Aren’t I and 3 the same thing n what you just said “…because so much was found…the face that so much was found.”?
Yes. They are. Which is my point.
Okay, just checking.
This
“how I see it is [that] I am someone curious with information and obsessed with owning everything that I otherwise shouldn’t.”
He sounds like those idiots who poach animals to have in their private zoos, just to complete a collection. I have no sympathy for them, nor him. He knows what he did was wrong, he just thought that he’d get away with it.
And when it was clear he wouldn’t, he brought out threats and blackmail. Smooth.
I face palmed when I read that line. As if that is an excuse for wilfully and maliciously stealing private information from someone else. Plus he stole(under false pretenses obtain hardware) the demo box and tried to profit from his endeavours.
There is no way this idiot is innocent. Maybe, just maybe if he stole all this stuff but kept it secret and only wanted to know for his eye only, I’m sure MSFT would have been more sympathetic, but he tried to profit from all of this. He’s getting his just deserts.
And when it was clear he wouldn’t, he brought out threats and blackmail. Smooth.
From what I’ve read he just seems to be genuinely naive bordering on delusional. His side of the story reads like he doesn’t understand that Microsoft and the rest were only being friendly because they thought he was unstable. He tells it like he did some stuff, talked to Microsoft and explained what he was doing/why and Microsoft were cool with it.
He was complaining at one point that Microsoft wanted him to hold their hand on everything and do all the work when it came to security breaches, and he just didn’t seem to get grasp that they weren’t trying to get him to explain word for word how to fix it, they were trying to get him to say word for word what he did so they knew what he saw and exactly how he got in.
I mean that’s no excuse for what he did, but I don’t think he’s trying to lie his way out of this. I think he sincerely doesn’t grasp what happened, as if he thinks everyone was fine with what he was doing and this is all about a bad breakup.
if he stole all my financial details I wouldn’t let him go because he was “just curious”, If he wasn’t going to do anything with the personal details then I don’t see why he wants them in the first place, guys an ass no doubt but worse then that he thinks he hasn’t done anything wrong, I don’t understand how someone can think it’s OK to steal and cheat and try to profit from said stealing and cheating.
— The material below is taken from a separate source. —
RbK2TlCl4 [P2/m], Br substituting for Cl (next to 3 K, 1 Rb and 2 Tl), 1 in 16 by DFT (PBEsol) => calculated largest E_g near the Fermi energy 3.957 eV, calculated electronic gap between occupied and empty levels 3.957 eV
InGaS3 [P61], Si_Ga, 1 in every 6 substituted by DFT (PBEsol) => energy of substitution 1.0 eV
CuAg3Hg2Sn2S4Se4 [P1] by PET-OMAD-S (machine-learned potential) => bulk elastic modulus 56 GPa
Fe5Al8 [I-43m] by OFR2 => N(E) within ~0.4 eV of E_F 0.432 states/eV per atom, spin polarization near E_F -46.14 %, maximum local spin moment 1.932 μB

Must have been a Kinect 2.0 prototype that was with the dev-kit.
Maybe going off on a tangent here but I think the term ‘hacker’ is thrown around far too much these days. Did he actually circumvent anything to gain access to anything? Didn’t he just scam some usernames and passwords? And make a phone call to Microsoft with someone else’s details? Is that what hacking is or is that just identify fraud?